Conditions for issue of Quo-Warranto

  • 1. The office must be public and it must be created by a statue or by the constitution itself.
  • 2. The office must be a substantive one and not merely the function or employment of a servant at the will and during the pleasure of another.
  • 3. There must have been a contravention of the constitution or a statute or statutory instrument, in appointing such person to that office.

Writ jurisdiction of the High Court

Article 226 & 227 of the Indian constitution vests the high court with writ jurisdiction. Article 226 of the Indian constitution empowers the High Court to issue, to any person or authority, including the government (in appropriate cases), directions, orders or writs, including writs in the nature of habeas corpus, mandamus, prohibition, quo warranto, certiorari or any of them. The scope of article 226 is very wide courtesy the term used “for any other purpose” in article 226. Remedy under writ jurisdiction of the high court is a discretional remedy subject to the satisfaction of the court.

Article 226 is supplementary to article 32. However, the scope of article 226 is wider than article 32 by virtue of the term used “for any other purpose” in article 226. The word “for any other purpose” involves enforcement of any rights other than fundamental rights. The proceedings under article 226 are of a summary nature.

This topic has been evolving with time as initially writ jurisdiction being a discretionary power of the court, the court could refuse to exercise its jurisdiction in case of an alternative remedy present. However, The Supreme Court in Mohd.

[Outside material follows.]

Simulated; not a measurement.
{"formula": "Sc2HfCo", "space_group": "Pnma", "property": "plasma frequency and Fermi velocity", "method": {"name": "r²SCAN", "program": "The DFT code and BoltzTraP2 26.3.1", "known_error": "In our tests on 28 metals, its plasma frequencies missed the measured ones by 13% in the median and were mostly too high, most of all in the magnets Fe and FeSn, at 1.7 and 2.6 times the measured."}, "notes": ["BoltzTraP2 interpolated the bands from 312 irreducible k-points. The sums over the Fermi surface are at 300 K, without spin–orbit coupling. The plasma frequency is Drude's, unscreened. All electrons are taken to have one mean free path λ, which isn't calculated. Correlations that make electrons heavier are left out.", "The remaining notes are on the crystal's structure and ground state.", "r²SCAN puts the magnetic metals Cr, Fe and Co too low in energy beside many of their compounds, so one that has been made can seem unstable, most of all where that element is among its competing phases."], "structure": {"cell": {"a": 6.259, "b": 8.786, "c": 5.778}, "sites": [["Sc", "8d", 0.1808, 0.0631, 0.1817], ["Hf", "4c", 0.0392, 0.25, 0.6268], ["Co", "4c", 0.3973, 0.25, 0.4682]], "relaxed_in": "r²SCAN", "starting_structure": "a calculated one from the Alexandria database"}, "values": {"plasma_frequency_eV": 2.08, "rms_fermi_velocity_1e5_m_per_s": 1.84, "resistivity_times_mean_free_path_1e-16_ohm_m2": 22.9, "lowest_plasma_frequency_eV": 1.6, "highest_plasma_frequency_eV": 2.54, "resistivity_times_mean_free_path_along_best_axis_1e-16_ohm_m2": 16.3, "resistivity_times_mean_free_path_along_worst_axis_1e-16_ohm_m2": 33.2}, "ground_state": {"method": "r²SCAN", "program": "dft", "energy_above_hull_meV_per_atom": 94, "magnetic_order": "none"}, "notes_on_the_results": {"notes": ["The plasma frequency is 2.54 eV along a, 1.99 along c and 1.60 along b, with a root mean square of 2.08. On their own k-mesh, these sums have 0.97 states per eV and atom at the Fermi level.", "The resistivity times λ is 16.3 × 10⁻¹⁶ Ω m² along a, 25.3 along c and 33.2 along b, with a harmonic mean of 22.9."]}, "run_times": {"this_property": ["r²SCAN single point with band energies, 5 runs (16 atoms, 150 k-points): from 23 s (bands at 54 k-points) to 89 s (bands at 320 k-points) on 16 vCPUs (Intel Xeon), summing to 4.8 min.", "BoltzTraP2, band interpolation and Boltzmann transport, 3 runs (16 atoms): from 3 s (11 bands, 54 irreducible k-points) to 4 s (12 bands, 312 irreducible k-points) on 4 vCPUs (AMD EPYC), summing to 10 s.", "Together these used 77 vCPU-minutes."]}}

Yasin v Town Area Committee held that an alternative remedy is not a bar to move a writ petition in the High Court to enforce a fundamental right. An exception to this is that in cases where the issue does not relate to enforcement of fundamental rights and there exists an alternative remedy, the parties must first exhaust the alternative remedy available. The Supreme Court in State of Uttar Pradesh v Md. Nooh held that the rule of exhaustion of remedy before invoking writ jurisdiction of the high court under article 226 is a rule of policy, convenience and discretion rather than a rule of law.

The Supreme Court in U P Jal Nigam v Nareshwar Sahai Mathur ; Titaghur Paper Mills Co. Ltd. v State of Orissa and HB Gandhi v Gopi Nath and Sons is that where statutory remedies are available or a statutory Tribunal has been set up, a petition under Article 226 should not be entertained, unless the statutory remedies are ill-suited to meet the demands of any extraordinary situation.

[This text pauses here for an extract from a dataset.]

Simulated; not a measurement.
{"formula": "InAl4Te7", "space_group": "Pmn2_1", "property": "Bader charges", "method": {"name": "r²SCAN+rVV10, with Bader's analysis of the density", "program": "our DFT code", "known_error": "In our tests on over 100 crystals, our DFT code's and VASP's mean charges of an element differed by 0.01 e in the median, and by about 0.3 e at most, in perchlorates, where our DFT code's match a calculation with all the electrons."}, "notes": ["Sites are numbered by element in the order of the structure's list, and are given only where an element's atoms differ by 0.05 e or more.", "A Bader charge is not an oxidation state: in a salt it's usually smaller, and in an alloy it also counts how the atoms share the space.", "Our own script averages the atoms' charges, and gives any maximum of the density on a bond between two like atoms of a non-metal or metalloid to those atoms.", "The values leave out spin–orbit coupling.", "The remaining notes are on the crystal's structure and ground state.", "The ground state's band edges weren't searched for again with spin–orbit coupling, so its gap with that may be too wide. The ground state's two gaps alone don't show whether spin–orbit coupling has inverted the bands.", "r²SCAN+rVV10 can choose the wrong magnetic order, or give one to a crystal that really has none."], "caution": "The crystal's structure or ground state is in some doubt; see the notes after the results.", "structure": {"cell": {"a": 17.012, "b": 7.005, "c": 6.856}, "sites": [["In", "2a", 0, 0.0705, 0], ["Al", "4b", 0.1223, 0.6456, 0.1707], ["Al", "4b", 0.2486, 0.8411, 0.6809], ["Te", "2a", 0, 0.8104, 0.3351], ["Te", "4b", 0.1129, 0.7152, 0.7991], ["Te", "4b", 0.1159, 0.2927, 0.2911], ["Te", "4b", 0.2438, 0.2039, 0.7931]], "relaxed_in": "r²SCAN+rVV10", "starting_structure": "a calculated one from the Alexandria database"}, "values": {"mean_charges_e": {"In": 0.65, "Al": 1.98, "Te": -1.23}, "charges_of_unlike_sites_e": {"Te1": -1.13, "Te2": -1.2, "Te3": -1.18, "Te4": -1.35}, "mean_basin_volumes_Å3": {"In": 33.3, "Al": 8.5, "Te": 48.0}}, "ground_state": {"method": "r²SCAN+rVV10", "program": "our DFT code", "energy_above_hull_meV_per_atom": 72, "magnetic_order": "antiferromagnetic"}, "notes_on_the_results": {"notes": ["The remaining notes are on the crystal's structure and ground state.", "In r²SCAN+rVV10, a gap as narrow as this crystal's is often half the real one, or less."]}, "run_times": {"this_property": ["Our DFT code, r²SCAN+rVV10 single point with Bader charges (48 atoms, 32 k-points, spin-polarised): 7.5 min on 16 vCPUs (AMD EPYC)."]}}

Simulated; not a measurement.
{"formula": "NaAs", "space_group": "P2_12_12_1", "property": "electric field gradients and quadrupole couplings", "method": {"name": "r²SCAN", "program": "dft", "known_error": "In our tests on 74 crystals, 83 quadrupole couplings of various elements lay typically 10% from the measured ones, and within 25% four times in five, though small ones can be far off."}, "notes": ["The gradients are for atoms at rest. Vzz is the tensor's principal value of largest size. A coupling is the size of eQVzz/h, for the isotope's tabulated quadrupole moment Q (Stone, IAEA, INDC(NDS)-0833, 2021). A site's number counts its element's sites in the structure's order."], "structure": {"cell": {"a": 5.906, "b": 6.24, "c": 10.468}, "sites": [["Na", "4a", 0.1133, 0.1003, 0.4225], ["Na", "4a", 0.1534, 0.3386, 0.7937], ["As", "4a", 0.1153, 0.5379, 0.5392], ["As", "4a", 0.1536, 0.1699, 0.1268]], "relaxed_in": "r²SCAN", "starting_structure": "a calculated one from the Materials Project"}, "values": {"sites": {"Na1": {"Vzz_1e21_V_per_m2": 0.35, "asymmetry": 0.45, "isotope": "23Na", "quadrupole_coupling_size_MHz": 0.892, "highest_NQR_line_MHz": 0.461}, "Na2": {"Vzz_1e21_V_per_m2": 0.64, "asymmetry": 0.75, "isotope": "23Na", "quadrupole_coupling_size_MHz": 1.62, "highest_NQR_line_MHz": 0.882}, "As1": {"Vzz_1e21_V_per_m2": -25.3, "asymmetry": 0.67, "Vzz_axis": "at 85° to its shortest bond (to As)", "isotope": "75As", "quadrupole_coupling_size_MHz": 190, "highest_NQR_line_MHz": 102}, "As2": {"Vzz_1e21_V_per_m2": -27.2, "asymmetry": 0.62, "Vzz_axis": "at 88° to its shortest bond (to As)", "isotope": "75As", "quadrupole_coupling_size_MHz": 204, "highest_NQR_line_MHz": 109}}}, "ground_state": {"method": "r²SCAN", "program": "dft", "energy_above_hull_meV_per_atom": 0, "magnetic_order": "none"}, "notes_on_the_results": {"notes": ["By Löwdin's projections, As1's p orbital along the axis of Vzz holds 1.68 electrons, and the two across it 1.12 each on average; As2's p orbital along the axis of Vzz holds 1.67 electrons, and the two across it 1.08 each on average. These counts move charge from anions to cations, so they compare only between sites with like neighbours, and to about 0.03 electron. In our tests such counts followed large changes of a gradient, but not always those of about 10%.", "The remaining notes are on the crystal's structure and ground state.", "At its size, the gap in r²SCAN is typically 20 to 40% too narrow, by our tests, and can be under half the real one."]}, "run_times": {"this_property": ["r²SCAN single point with electric field gradients (16 atoms, 100 k-points): 28 s on 4 vCPUs (AMD EPYC).", "r²SCAN single point (16 atoms, 100 k-points): 48 s on 4 vCPUs (AMD EPYC).", "Together these used 5.1 vCPU-minutes."]}}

Writ Jurisdiction of the Supreme Court

Article 32 of the Indian constitution provides individuals with the right to approach the apex court in case they feel any of their fundamental rights have been violated. The apex court subsequently may issue writs or take necessary actions in order to restore the rights of the aggrieved. The individuals whose fundamental rights are violated now have the liberty to approach directly to the apex court of the country under article 32 rather than following a lengthier process of first moving to the lower courts for enforcement of their fundamental rights.

The constitutional remedies provided to the citizens are the powerful orders with immediate effect. And the writs are mostly invoked against the state and are issued when PILs are filed. The Writ Jurisdictions which are conferred by the Constitution though have prerogative powers and are discretionary in nature and yet they are unbounded in its limits. The discretion, however, is exercised on legal principles. Therefore, the powers under article 32 and article 226 are the main tools of the individuals for enforcement of their fundamental rights and help us do away with any arbitrariness or judgments based on whims and fancies, hence rightly called the heart and soul of the constitution.